Find forced response of VC(t) - Can someone check my work?

[eehelp150]

Homework Statement

Find the forced response of VC(t)

Homework Equations

The Attempt at a Solution

W=1000
[tex]\frac{d^2V_C(t)}{dt^2}+\frac{R}{L}\frac{dV_C(t)}{dt}+\frac{V_C}{LC}=\frac{Vin}{LC}[/tex]
[tex]V_C(t)=Acos(1000t+\theta)[/tex]
Plug in Vc(t),R,L,C into equation 1

[tex]-10^6Acos(10^3t+\theta)-10^7Asin(10^3t+\theta)+10^7Acos(10^3t+\theta)=5*10^7cos(10^3t)[/tex]

Simplifying:
[tex](9*10^6)Acos(10^3t+\theta)-10^7Asin(10^3t+\theta)=5*10^7cos(10^3t)[/tex]

Trig ID
[tex]\sqrt{(9*10^6)^2+(10^7)^2}*Acos(10^3t+tan^-1(-\frac{9*10^6}{-10^7}))[/tex]

[tex]13.45*10^6Acos(10^3t+41.98°)[/tex]Is everything I've done so far correct? How do I find A?

 

[NascentOxygen]

Trig ID

Above this line you have an equation, below this line you should also write an equation.

Above this line your expression contains a ##\theta## term, but its simplified expression below that line has lost the ##\theta## term. Can you restore the missing ##\theta## into that simplified equivalent expression?

The amplitude of the cosinusoid on the left equates to the amplitude of that on the right, so set them equal and solve to find ##A##.

 

[eehelp150]

Above this line you have an equation, below this line you should also write an equation.

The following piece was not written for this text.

According to hybrid DFT (HSE06), Pb5CdSeTe5 (space group P3m1) (-0.8% biaxial strain in the (0001) plane) has a calculated smallest direct gap of 1.222 eV, a hole eff. mass (directional harmonic avg.) of 0.218 m_0, a total energy per atom referenced to zero strain of 0.919 meV per atom and a half-trace of the in-plane stress tensor (compression negative) of -0.537 GPa. At the vdW-DF3-opt1 level, C2 Hf1 Nb3 P2 (space group P3m1) shows a formation energy per atom of -0.98 eV per atom. According to WC, Ge2OF2 (space group P42/nmc) has a hole eff. mass (directional harmonic avg.) of 0.859 m_0. According to MS-PBEl, Al1 Ni4 Sc2 Si3 (space group P-4m2) (+2.25% shear strain between [110] and [001]) has a density of states within about 0.2 eV of the Fermi energy of 0.555 states/eV per atom. At the DFT-PBEsol level, Cu2TlBSe4 (space group Ama2) shows a cell volume per atom of 20.7 A^3/atom. At the DFT (r2SCAN) level, In4 Sb1 Se3 (space group I4/mmm) (+0.5% biaxial strain in the (001) plane) shows a calculated band gap Eg of 0.00 eV. At the DFT (r2SCAN) level, C3 Mo1 Si2 (space group Cmc2_1) shows a density of states within about 0.4 eV of the Fermi energy of 0.388 states/eV per atom. At the r2SCAN+rVV10 level, Au3 In2 Ni2 Pd2 (space group P-1) (P-1 order with 57% unlike pairs) (remark: doubtful: it includes the strain energy of another functional's geometry) shows a formation energy per atom of -0.20 eV per atom. According to vdW-DF-cx, Hf1 Li4 Sc5 (space group P4/mmm) has a density of states within about 0.2 eV of the Fermi energy of 1.517 states/eV per atom. According to PET-OMat-S (machine-learned potential), C2 Ge2 Si3 (space group R3m) has a G_VRH of 56.85 GPa, a Hill-averaged Young's modulus of 145.0 GPa, an elastic stiffness constant C11 of 161.8 GPa, an elastic stiffness constant C12 of 53.21 GPa, an elastic stiffness constant C13 of 78.93 GPa and an elastic stiffness constant C33 of 255.7 GPa. At the PBE0 level, Bi1 Li1 O6 Sc2 (space group R3) (R3 order with 12% unlike pairs) shows a calculated band gap Eg of 2.36 eV. According to rVV10, C7H5Br2NO2 (space group P-1) (-3% uniaxial strain along [001], other dimensions held) (remark: doubtful) has an effective mass of electrons of 4.92 m_0. At the rev-vdW-DF2 level, Hf3 Se4 Te2 (space group C2/m) (at 0.5 GPa) shows a cell volume per atom of 26.3 A^3/atom. According to DFT-PBEsol, Co4 Mn2 Pd1 (space group R3m) has a formation energy per atom of 0.10 eV per atom. At the N12-SX level, O6 Si2 Sn1 Zn1 (space group R3) shows a calculated band gap Eg of 3.82 eV. According to rev-vdW-DF2, SeOF2 (seleninyl difluoride) (space group P2_1/m) (remark: doubtful: two programs disagree under rev-vdW-DF2) has a cell volume per atom of 15.8 A^3/atom. In the lab, SeOF2 (Pca21) shows a volume of 16.44 Å³/atom (diffraction). According to DFT (r2SCAN), ordered Ta0.75Nb0.25Ru (space group I4/mmm) (-1.6% uniaxial strain along [110]) has a density of states within about 0.2 eV of the Fermi energy of 0.754 states/eV per atom, a total energy per atom referenced to zero strain of 4.784 meV per atom and an axial stress under uniaxial loading (tensile positive) of -5.949 GPa. According to hybrid DFT (HSE06), As1 Hg1 Sb1 (space group P3m1) (+1% biaxial strain in the (0001) plane) (remark: doubtful) has a total energy per atom referenced to zero strain of 1.009 meV per atom. According to DFT-PBEsol, In3 La2 Pt3 (space group Amm2) has a cell volume per atom of 22.4 A^3/atom. According to mBEEF, As4 Ba2 Hg1 Mg1 (space group I-4m2) has a calculated band gap Eg of 0.00 eV. At the DFT (r2SCAN) level, CrWN2 (space group Pmm2) (-0.8% biaxial strain in the (001) plane) shows a cell volume per atom of 9.1 A^3/atom. According to DFT (r2SCAN), Hf1 Pd8 (space group I4/mmm) (+1% uniaxial strain along [001]) has a density of states within about 0.2 eV of the Fermi energy of 0.888 states/eV per atom, a total energy per atom referenced to zero strain of 0.536 meV per atom and an axial stress under uniaxial loading (tensile positive) of 0.899 GPa. At the HSE06+D3 level, Cl (elemental chlorine) (space group Cmce) (+1.5% uniaxial strain along [100]) (remark: doubtful: the cell may not be fully relaxed) shows a calculated smallest direct gap of 4.375 eV and a hole eff. mass (directional harmonic avg.) of 6.822 m_0. According to hybrid DFT (HSE06), Al1 Nb4 Sn1 (space group I422) has a bulk modulus K of 164 GPa. At the hybrid DFT (HSE06) level, Hf1 S8 Sn2 Ti1 (space group C2/m) (+2.4% biaxial strain in the (001) plane) shows a cell volume per atom of 23.4 A^3/atom. According to DFT-PBEsol, YSc2GaN4 (space group Pmmm) has a lowest q = 0 optical phonon frequency ν_opt (minus sign if imaginary) of -118.0 cm^-1. At the DFT-PBEsol level, Mg2Cd2S3Se (space group C2) shows a formation energy per atom of -0.98 eV per atom. According to DFT (r2SCAN), Ge (germanium) (space group P4_32_12) has a hole eff. mass (directional harmonic avg.) of 0.273 m_0. When Ge (Fd-3m) is measured, the hole mass is 0.35 m_e. According to DFT-PBEsol, Ba2 Mg1 S4 Sr1 (space group P2/m) has a bulk modulus K of 52 GPa. According to hybrid DFT (HSE06), β-tungstia (space group Pbcn) (at 12 GPa) has an a-axis length of 7.096 Å, a unit-cell parameter b of 7.398 Å, a lattice parameter c of 7.198 Å, a density ρ of 8.150 g/cc, an average nearest-neighbor distance of 1.774 Å and a d_min(O–first shell) of 1.751 Å. As measured, WO3 (orthorhombic, Pbcn) at ambient pressure has a density of 7160 kg/m³ (298 K). According to AM05, Ni5 Ta1 (space group F-43m) has a density of states within about 0.2 eV of the Fermi energy of 0.766 states/eV per atom. According to DFT (r2SCAN), Cd3S2Te (space group Cm) (+3% biaxial strain in the (001) plane) has an effective mass of electrons of 0.12 m_0.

Above this line your expression contains a ##\theta## term, but its simplified expression below that line has lost the ##\theta## term. Can you restore the missing ##\theta## into that simplified equivalent expression?

The amplitude of the cosinusoid on the left equates to the amplitude of that on the right, so set them equal and solve to find ##A##.

Is this correct?
[tex]\sqrt{(9*10^6)^2+(10^7)^2}*Acos(10^3t+\theta+tan^-1(-\frac{9*10^6}{-10^7}))=5*10^7cos(10^3t)[/tex]
[tex]13.45*10^6Acos(10^3t+\theta+41.98°)=5*10^7cos(10^3t)[/tex]

 

[NascentOxygen]

I'm not able right now to verify your mathematics, but that is the form that I expect.

So equate the left side cosine magnitude to that on the right side, and solve for A.
Similarly, equate the cosine arguments, and solve for θ.​

 

[NascentOxygen]

One trap to be aware of is that tan^–1 can have multiple answers. Your calculator will give you only one, but you always need to consider whether the other/s are applicable to your particular problem.

 

[eehelp150]

I'm not able right now to verify your mathematics, but that is the form that I expect.

So equate the left side cosine magnitude to that on the right side, and solve for A.
Similarly, equate the cosine arguments, and solve for θ.​

So
13.45*10^6 A = 5*10^7
and
theta + 41.98 = 0
?

 

[eehelp150]

One trap to be aware of is that tan^–1 can have multiple answers. Your calculator will give you only one, but you always need to consider whether the other/s are applicable to your particular problem.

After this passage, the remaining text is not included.